The chess-playing automata were simple frauds – as their makers well knew. The idea was to mimic intelligent life, though the audience may have been willing to believe they were in the presence of a machine that was genuinely reasoning. On the other hand, mythical creations such as the Golem were imagined as being indisputably living things, capable of independent action and of real personality. Between these two extremes there is much less certainty. Clearly, Vaucanson's Duck was only an imitation of a real duck; but with its intricate internal mechanisms, did it in some way approach reality? Would ever more complex mechanisms at some point result in a creature very like a real duck? Vaucanson himself believed he was imitating life. Descartes (of whom more later) believed that animal behaviour could be explained in purely mechanical terms. Could building a truly living creature some day be a possibility?

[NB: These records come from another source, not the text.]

{"compound": "zinc telluride", "space_group": "Cmcm", "method": "DFT-PBE", "D(E) averaged from about 0.4 eV below to about 0.4 eV above EF [states/eV per atom]": 0.278}
{"compound": "Cu2GaVSe4", "space_group": "I-4", "method": "DFT-PBEsol", "remark": "doubtful: the gap is so narrow that the bands may be inverted", "hole eff. mass (directional harmonic avg.) [m_e]": 1.016}
{"compound": "RbK2FeO3", "space_group": "C2/m", "method": "PBE+U", "formation enthalpy [eV atom⁻¹]": -1.63}
{"compound": "BaSrZrRuO6", "space_group": "Pmmm", "method": "MACE-MPA-0 (machine-learned potential)", "bulk modulus K [GPa]": 158}
{"compound": "NaSb3O9", "space_group": "P6/mmm", "method": "DFT-PBEsol", "remark": "doubtful", "D(E) averaged from about 0.4 eV below to about 0.4 eV above EF [states/eV per atom]": 0.509}
{"compound": "BAl2P2As", "space_group": "Imm2", "method": "DFT-PBEsol", "remark": "doubtful", "me* [m_e]": 0.33}
{"compound": "Lu2YN3", "space_group": "Immm", "method": "SevenNet-0 (machine-learned potential)", "bulk modulus K [GPa]": 157}
{"compound": "δ-niobium nitride", "method": "DFT-PBEsol", "remark": "without LO-TO splitting", "highest Γ-point phonon frequency [1/cm]": 409}
{"compound": "spinel cadmium gallate", "space_group": "Fd-3m", "system": "+0.5% biaxial strain in the (001) plane", "method": "DFT-PBEsol", "elastic strain energy [meV per atom]": 0.151, "average in-plane stress (tensile positive) [GPa]": 0.617}
{"compound": "Mg3Cd3SeTe5", "space_group": "P3m1", "system": "+3.6% biaxial strain in the (10-10) plane", "method": "DFT-PBEsol", "me* [m_e]": 0.11}
{"compound": "Nb5V2C3N4", "space_group": "Imm2", "system": "-1.2% biaxial strain in the (001) plane", "method": "PET-OMAD-S (machine-learned potential)", "elastic strain energy [meV per atom]": 4.885, "average in-plane stress (tensile positive) [GPa]": -6.392}
{"compound": "B2 IrAl", "method": "DFT-PBE", "cell volume per atom [A^3/atom]": 13.7}
{"compound": "TiWO5", "space_group": "Pmn2_1", "system": "+1.2% biaxial strain in the (001) plane", "method": "PET-OMAD-S (machine-learned potential)", "elastic strain energy [meV per atom]": 2.949, "average in-plane stress (tensile positive) [GPa]": 2.950}
{"compound": "CdZnSSe", "space_group": "P3m1", "system": "+2.4% uniaxial strain along [0001]", "method": "DFT-PBEsol", "lowest optical-branch frequency at the BZ center (negative for an imaginary mode) [1/cm]": 47.59}
{"compound": "Co4NiSi10", "space_group": "Immm", "system": "+5.4% shear strain between [100] and [001]", "method": "LAK", "D(E) averaged from about 0.4 eV below to about 0.4 eV above EF [states/eV per atom]": 0.262}
{"compound": "GeSiO4", "space_group": "Cmmm", "system": "+1% biaxial strain in the (001) plane", "method": "mBJ", "me* [m_e]": 0.39}
{"compound": "NaLaZr2O6", "space_group": "I-42m", "method": "DFT-PBE", "theoretical density [g/cm3]": 5.299, "average nearest-neighbor distance ⟨dNN⟩ [Å]": 2.195, "lattice parameter a [Å]": 5.736, "cell parameter along the c axis [Å]": 8.388, "average distance from the Zr site to its 6 nearest neighbors [Å]": 2.102}
{"compound": "FeIrP", "space_group": "Amm2", "system": "-1% biaxial strain in the (001) plane", "method": "DFT-PBE", "maximum distance from Ir to its first-shell neighbors [Å]": 3.103, "lattice strain Δd/d0 of the (001) planes [%]": 1.277}
{"compound": "CuAu-type InGaP2", "method": "DFT-PBE", "theoretical density [g/cm3]": 4.346, "average nearest-neighbor distance ⟨dNN⟩ [Å]": 2.449, "lattice parameter a [Å]": 4.042, "cell parameter along the c axis [Å]": 5.763, "average distance from the P site to its 4 nearest neighbors [Å]": 2.484}
{"compound": "HfGeO4", "space_group": "Pmmn", "method": "DFT (LDA)", "remark": "doubtful", "hole eff. mass (directional harmonic avg.) [m_e]": 3.266}
{"compound": "SbGaNP", "space_group": "Pm", "system": "-0.75% uniaxial strain along [001]", "method": "DFT-PBEsol", "D(E) averaged from about 0.2 eV below to about 0.2 eV above EF [states/eV per atom]": 0.120, "elastic strain energy [meV per atom]": 0.210, "σ (uniaxial, tension positive) [GPa]": -0.455}
{"compound": "Ge3N4", "space_group": "P31c", "system": "+3% biaxial strain in the (0001) plane", "method": "DFT (LDA)", "lattice strain Δd/d0 of the (0001) planes [%]": -1.901}
{"compound": "In5P3As2", "space_group": "I-4m2", "method": "PET-MAD-S 1.6 (machine-learned potential)", "formation enthalpy [eV atom⁻¹]": -0.37}
{"compound": "hcp cobalt", "method": "DFT-PBE", "cell volume per atom [A^3/atom]": 10.9, "measured": "volume 11.07 Å³/atom (diffraction)"}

The crucial distinction here is between an original (a real duck) and an imitation or simulacrum of a duck. We can define a simulacrum as '... something having merely the form or appearance of a certain thing, without possessing its substance or proper qualities' (Oxford English Dictionary). So Vaucanson's Duck, according to this definition, is obviously a simulacrum. But could a perfect simulacrum ever be the reality? If it walks (exactly) like a duck and quacks (exactly) like a duck, could we ever claim it's a (real) duck? This distinction is not mere pedantry: it has been at the centre of many debates about artificial intelligence and will come up again in this course.